Let’s put this in a more formal way. Theologians refer to the inerrancy of Scripture which is usually taken to mean that Scripture in the original manuscripts does not affirm anything that is contrary to fact, i.e. the Bible always tells the truth about everything it talks about. About the nature of the verses we are considering, such a definition requires us to note that in the original Greek writing, quotation marks were never used and as far as the writers were concerned an accurate citation of another person or being needed to only include a correct representation of the content of what the person said and did not expect to cite each word exactly. We call this a ‘free quotation’ which, although it runs counter to our modern tendency to require exact wording, was very common at that time of writing.
So what have we seen?  A group of the women who had followed Jesus, now go out in the early morning to go to the tomb. Before they arrive the guards are shaken and almost scared out of their lives when an angel appears accompanied by what appears as an earthquake, a complete shaking of the earth. The angel goes over and rolls back the stone and simply sits on it as if on guard or taking possession, at which point the guards flee! When they have gone, the angel steps down and into the cave and awaits the arrival of the women. When they come and see the open cave, some of them at least step down into it and encounter the angel who seeks to put them at ease and shows them where Jesus had in fact laid, and points out that he has now gone. He is risen!

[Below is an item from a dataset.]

Machine-learning estimates, not calculations

zinc-blende InP (space group F-43m), Cd on In's site next to Hf on In's site | ML-HSE06 | binding energy (positive if they attract) (between neutral defects) 1.67 eV
wurtzite GaN (space group P63mc), Nb on Ga's site next to O on N's site | estimated HSE06 | binding energy (positive if they attract) (between neutral defects) 0.29 eV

We have here, as so often in the Bible, a combination of very ordinary events – women coming to do what they hearts tell them to do – and supernatural events – an angel turning up. When we encounter God, that is exactly how life is, a blend of the very ordinary and the supernatural. In the way we have sought to consider this passage in this particular meditation we have sought to show that that is also how the Scriptures comes to be written.  Be confident in them, and be confident in what you believe.